Cultural Property Observer said...

Arthur Houghton asked me to add this:

"Then there's the undistinguished fellow in Warsaw with his virulent anti-American screeds. Who pays attention to him, who really cares? No thinking person, I'd suggest.

Best regards,

Arthur"

John H said...

Peter:
Can leopards really change their spots? 'Consider the Source' you wrote but I would add, 'Consider the People - Carefully.'

Why one wonders, was the former communist, Bulgarian Irina Georgieva Bokova, ever elected to high office in UNESCO? Perhaps her appointment is proof that UNESCO is riddled with Red Flag wavers all bent on helping one another, internationally even, up the greasy pole as they did in the old days? Indeed, Bokova's UNESCO CV proudly boasts her communist past; "Irina Bokova joined the United Nations Department at the Ministry of Foreign Affairs of Bulgaria in 1977," when Todor Zhivkov ruled Bulgaria’s communist roost.

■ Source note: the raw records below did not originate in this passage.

Relaxed structures: BaNbO3

In BaNbO3, one O atom in 24 was replaced by N or Cl. All runs used one cell of 40 atoms, in which the atoms and the lattice relaxed.

N substituting for O in BaNbO3 (Pm-3m), 1 in 24, relaxed in r2SCAN:
{"group": "P4/mmm", "cell": {"a": 8.194, "c": 8.214}, "sites": [["Ba", "4j", 0.2493, 0.2493, 0], ["Ba", "4k", 0.2466, 0.2466, 0.5], ["N", "1a", 0, 0, 0], ["Nb", "2g", 0, 0, 0.2409], ["Nb", "2h", 0.5, 0.5, 0.2507], ["Nb", "4i", 0, 0.5, 0.2502], ["O", "1b", 0, 0, 0.5], ["O", "1c", 0.5, 0.5, 0], ["O", "1d", 0.5, 0.5, 0.5], ["O", "2e", 0, 0.5, 0.5], ["O", "2f", 0, 0.5, 0], ["O", "8s", 0, 0.2515, 0.2506], ["O", "8t", 0.2499, 0.5, 0.2505]]}

N substituting for O in BaNbO3 (Pm-3m), 1 in 24, relaxed in PBEsol:
{"group": "P4/mmm", "cell": {"a": 8.14, "c": 8.163}, "sites": [["Ba", "4j", 0.2486, 0.2486, 0], ["Ba", "4k", 0.2468, 0.2468, 0.5], ["N", "1a", 0, 0, 0], ["Nb", "2g", 0, 0, 0.2421], ["Nb", "2h", 0.5, 0.5, 0.2504], ["Nb", "4i", 0, 0.5, 0.2502], ["O", "1b", 0, 0, 0.5], ["O", "1c", 0.5, 0.5, 0], ["O", "1d", 0.5, 0.5, 0.5], ["O", "2e", 0, 0.5, 0.5], ["O", "2f", 0, 0.5, 0], ["O", "8s", 0, 0.2513, 0.2509], ["O", "8t", 0.25, 0.5, 0.2504]]}

N substituting for O in BaNbO3 (Pm-3m), 1 in 24, relaxed in HSE06:
{"group": "P4/mmm", "cell": {"a": 8.154, "c": 8.176}, "sites": [["Ba", "4j", 0.2489, 0.2489, 0], ["Ba", "4k", 0.2465, 0.2465, 0.5], ["N", "1a", 0, 0, 0], ["Nb", "2g", 0, 0, 0.2409], ["Nb", "2h", 0.5, 0.5, 0.2506], ["Nb", "4i", 0, 0.5, 0.2501], ["O", "1b", 0, 0, 0.5], ["O", "1c", 0.5, 0.5, 0], ["O", "1d", 0.5, 0.5, 0.5], ["O", "2e", 0, 0.5, 0.5], ["O", "2f", 0, 0.5, 0], ["O", "8s", 0, 0.2515, 0.2505], ["O", "8t", 0.2499, 0.5, 0.2505]]}

Cl substituting for O in BaNbO3 (Pm-3m), 1 in 24, relaxed in r2SCAN:
{"group": "P4/mmm", "cell": {"a": 8.189, "c": 8.472}, "sites": [["Ba", "4j", 0.2607, 0.2607, 0], ["Ba", "4k", 0.2537, 0.2537, 0.5], ["Cl", "1a", 0, 0, 0], ["Nb", "2g", 0, 0, 0.2751], ["Nb", "2h", 0.5, 0.5, 0.253], ["Nb", "4i", 0, 0.5, 0.2529], ["O", "1b", 0, 0, 0.5], ["O", "1c", 0.5, 0.5, 0], ["O", "1d", 0.5, 0.5, 0.5], ["O", "2e", 0, 0.5, 0.5], ["O", "2f", 0, 0.5, 0], ["O", "8s", 0, 0.2524, 0.2596], ["O", "8t", 0.2504, 0.5, 0.2506]]}

Cl substituting for O in BaNbO3 (Pm-3m), 1 in 24, relaxed in PBEsol:
{"group": "P4/mmm", "cell": {"a": 8.135, "c": 8.405}, "sites": [["Ba", "4j", 0.2606, 0.2606, 0], ["Ba", "4k", 0.2537, 0.2537, 0.5], ["Cl", "1a", 0, 0, 0], ["Nb", "2g", 0, 0, 0.2742], ["Nb", "2h", 0.5, 0.5, 0.2525], ["Nb", "4i", 0, 0.5, 0.2525], ["O", "1b", 0, 0, 0.5], ["O", "1c", 0.5, 0.5, 0], ["O", "1d", 0.5, 0.5, 0.5], ["O", "2e", 0, 0.5, 0.5], ["O", "2f", 0, 0.5, 0], ["O", "8s", 0, 0.2519, 0.2592], ["O", "8t", 0.2503, 0.5, 0.2503]]}

Cl substituting for O in BaNbO3 (Pm-3m), 1 in 24, relaxed in HSE06:
{"group": "P4/mmm", "cell": {"a": 8.151, "c": 8.429}, "sites": [["Ba", "4j", 0.2605, 0.2605, 0], ["Ba", "4k", 0.2529, 0.2529, 0.5], ["Cl", "1a", 0, 0, 0], ["Nb", "2g", 0, 0, 0.2752], ["Nb", "2h", 0.5, 0.5, 0.2538], ["Nb", "4i", 0, 0.5, 0.2535], ["O", "1b", 0, 0, 0.5], ["O", "1c", 0.5, 0.5, 0], ["O", "1d", 0.5, 0.5, 0.5], ["O", "2e", 0, 0.5, 0.5], ["O", "2f", 0, 0.5, 0], ["O", "8s", 0, 0.2534, 0.2596], ["O", "8t", 0.2506, 0.5, 0.2509]]}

Some had doubts about Bokova’s appointment raising questions about her past as the daughter of a member of the totalitarian communist elite. A former member of the Bulgarian Communist Party, Bokova is currently a member of the Bulgarian Socialist Party, its re-branded successor. What next, former henchmen of Pol Pot’s regime overseeing UNESCO’s agriculture policy?

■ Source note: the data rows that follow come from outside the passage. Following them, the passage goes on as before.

Relaxed structures: FeCo2PtN

Hydrostatic pressure was applied to FeCo2PtN. The atoms and the lattice relaxed at each pressure.

FeCo2PtN (P4/mmm), at 3 GPa, spin-polarized, relaxed in PBEsol (VASP):
{"group": "P4/mmm", "cell": {"a": 3.726, "c": 3.803}, "sites": [["Co", "2e", 0, 0.5, 0.5], ["Fe", "1a", 0, 0, 0], ["N", "1b", 0, 0, 0.5], ["Pt", "1c", 0.5, 0.5, 0]]}

FeCo2PtN (P4/mmm), at 6 GPa, spin-polarized, relaxed in PBEsol (VASP):
{"group": "P4/mmm", "cell": {"a": 3.713, "c": 3.788}, "sites": [["Co", "2e", 0, 0.5, 0.5], ["Fe", "1a", 0, 0, 0], ["N", "1b", 0, 0, 0.5], ["Pt", "1c", 0.5, 0.5, 0]]}

FeCo2PtN (P4/mmm), at 9 GPa, spin-polarized, relaxed in PBEsol (VASP):
{"group": "P4/mmm", "cell": {"a": 3.701, "c": 3.774}, "sites": [["Co", "2e", 0, 0.5, 0.5], ["Fe", "1a", 0, 0, 0], ["N", "1b", 0, 0, 0.5], ["Pt", "1c", 0.5, 0.5, 0]]}

FeCo2PtN (P4/mmm), at 12 GPa, spin-polarized, relaxed in PBEsol (VASP):
{"group": "P4/mmm", "cell": {"a": 3.69, "c": 3.761}, "sites": [["Co", "2e", 0, 0.5, 0.5], ["Fe", "1a", 0, 0, 0], ["N", "1b", 0, 0, 0.5], ["Pt", "1c", 0.5, 0.5, 0]]}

Can this be the same Bulgarian regime - of which Bokova is evidently so proud - that in 1978 sent its assassins to London to murder - using a ricin-tipped umbrella – the émigré Bulgarian dissident writer and journalist Georgi Markov? You betcha life it is. According to former KGB general Oleg Kalugin, Markov’s murder was at the behest of Todor Zhivkov. Ten days before the Markov killing, they tried the same stunt (on the Paris metro) against another Bulgarian defector, Vladimir Kostov, who luckily survived. Agents of the Bulgarian secret police assisted by the KGB had previously made two previous attempts to kill Markov.

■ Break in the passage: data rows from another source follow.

Relaxed surfaces of MgPd2In2 (P-3m1)

Miller indices refer to the conventional cell with roughly a = 4.5 Å, c = 5.5 Å. A slab's termination, or an adsorbate's site, needn't be the most stable one. Unless it was free, the lattice is the bulk crystal's, which may come from another functional.

A (0001) slab (4 In, 2 Mg and 4 Pd atoms), relaxed in RPBE:
10
Lattice="4.606 0 0 -2.303 3.9889 0 0 0 23.8499" pbc="T T F"
In 0 2.659 7.212
Pd 2.303 1.33 8.266
Mg 0 0 9.117
Pd 0 2.659 10.031
In 2.303 1.33 11.04
In 0 2.659 12.81
Pd 2.303 1.33 13.819
Mg 0 0 14.733
Pd 0 2.659 15.584
In 2.303 1.33 16.638

A (0001) slab with H added as an adsorbate (1 H, 12 In, 6 Mg and 12 Pd atoms), relaxed in RPBE with the first 15 atoms held:
31
Lattice="0 7.9778 0 -6.909 3.9889 0 0 0 23.8499" pbc="T T F"
In -4.606 2.659 5.962
In 0 2.659 5.962
In -2.303 6.648 5.962
Pd -2.303 1.33 7.016
Pd -4.606 5.319 7.016
Pd 0 5.319 7.016
Mg 0 0 7.867
Mg -2.303 3.989 7.867
Mg -4.606 7.978 7.867
Pd -4.606 2.659 8.781
Pd 0 2.659 8.781
Pd -2.303 6.648 8.781
In -2.303 1.33 9.79
In -4.606 5.319 9.79
In 0 5.319 9.79
In -4.607 2.659 11.57
In -0.006 2.654 11.563
In -2.3 6.643 11.563
Pd -4.608 5.321 12.56
Pd -6.898 9.3 12.568
Pd -2.318 9.3 12.568
Mg -2.322 3.972 13.452
Mg -4.608 7.973 13.474
Mg -6.893 11.949 13.453
Pd -0.002 2.642 14.34
Pd -2.307 6.63 14.34
Pd -4.608 10.611 14.404
In -0.089 5.257 15.371
In -4.609 5.41 15.383
In -2.218 9.245 15.371
H -4.6 3.234 15.967

A (0001) slab with H added as an adsorbate (1 H, 12 In, 6 Mg and 12 Pd atoms), relaxed in RPBE with the first 15 atoms held:
31
Lattice="0 7.9778 0 -6.909 3.9889 0 0 0 23.8499" pbc="T T F"
In -4.606 2.659 5.962
In 0 2.659 5.962
In -2.303 6.648 5.962
Pd -2.303 1.33 7.016
Pd -4.606 5.319 7.016
Pd 0 5.319 7.016
Mg 0 0 7.867
Mg -2.303 3.989 7.867
Mg -4.606 7.978 7.867
Pd -4.606 2.659 8.781
Pd 0 2.659 8.781
Pd -2.303 6.648 8.781
In -2.303 1.33 9.79
In -4.606 5.319 9.79
In 0 5.319 9.79
In -2.308 6.645 11.549
In -4.605 2.67 11.551
In -6.9 6.644 11.551
Pd -2.302 1.33 12.549
Pd -6.908 9.308 12.549
Pd -4.605 5.319 12.686
Mg -6.894 3.998 13.522
Mg -2.315 3.996 13.516
Mg -4.606 7.964 13.516
Pd -0.023 2.671 14.309
Pd -2.276 6.664 14.307
Pd -4.607 10.611 14.309
In -0.002 5.316 15.378
In -2.306 9.307 15.378
In -4.596 5.324 15.483
H -4.588 5.329 17.233

A (0001) slab with CO added as an adsorbate (1 C, 12 In, 6 Mg, 1 O and 12 Pd atoms), relaxed in RPBE with the first 15 atoms held:
32
Lattice="0 7.9778 0 -6.909 3.9889 0 0 0 23.8499" pbc="T T F"
In -4.606 2.659 5.962
In 0 2.659 5.962
In -2.303 6.648 5.962
Pd -2.303 1.33 7.016
Pd -4.606 5.319 7.016
Pd 0 5.319 7.016
Mg 0 0 7.867
Mg -2.303 3.989 7.867
Mg -4.606 7.978 7.867
Pd -4.606 2.659 8.781
Pd 0 2.659 8.781
Pd -2.303 6.648 8.781
In -2.303 1.33 9.79
In -4.606 5.319 9.79
In 0 5.319 9.79
In -4.594 2.653 11.588
In -6.899 6.642 11.551
In -2.293 6.642 11.551
Pd -2.294 1.324 12.59
Pd -4.593 5.304 12.588
Pd -6.891 9.304 12.588
Mg -6.853 3.957 13.421
Mg -2.328 3.958 13.418
Mg -4.591 8.015 13.418
Pd -6.892 6.641 14.304
Pd -2.288 6.637 14.304
Pd -4.585 2.647 14.478
In -2.019 1.166 15.394
In -0.244 5.16 15.392
In -4.591 5.609 15.392
C -4.572 2.64 16.416
O -4.56 2.633 17.581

So how bad was life in Bokova's communist Bulgarian Utopia? Georgi Markov describing life under the totalitarian regime in his book, 'The Truth that Killed' gives more than a hint:-

"Today, we Bulgarians present a fine example of what it is to exist under a lid which we cannot lift and which we no longer believe someone else can lift...And the unending slogan which millions of loudspeakers blare out is that everyone is fighting for the happiness of the others. Every word spoken under the lid constantly changes its meaning. Lies and truths swap their values with the frequency of an alternating current...We have seen how personality vanishes, how individuality is destroyed, how the spiritual life of a whole people is corrupted in order to turn them into a listless flock of sheep. We have seen so many of those demonstrations which humiliate human dignity, where normal people are expected to applaud some paltry mediocrity who has proclaimed himself a demi-god and condescendingly waves to them from the heights of his police inviolability.”


In a toadying, grovelling, pitiful and toe-curlingly embarrassing defence of Bokova, one of private collecting's more tedious and vacuous critics - one who coyly admits to working in Poland’s (communist) Ministry of Culture assures us with ardent predictability that Bokova is, “…a very nice lady.” The only problem with that endorsement is his record of gilding the lily.

By contrast he then goes on to claim collectors are “simpletons” declining to name – again predictably - the data-base for the near-libellous assertion. If simpleton collectors really do exist, then to my mind, compared to some ignoble specimens of humanity who actively support, or who have supported regimes where Human Rights, freedom, and democracy, are alien concepts, are infinitely preferable.

That the US State Department awarded a $600,000 contract to ASOR, an organization that takes a dim view of private collecting suggests that perhaps not all the former comrades are working inside UNESCO. Is it any wonder then, that UNESCO takes the line it does on repatriation and collecting?

Speculation has it (and God forbid it’s true) this Bokova woman is in the running to be the next UN General Secretary in 2017.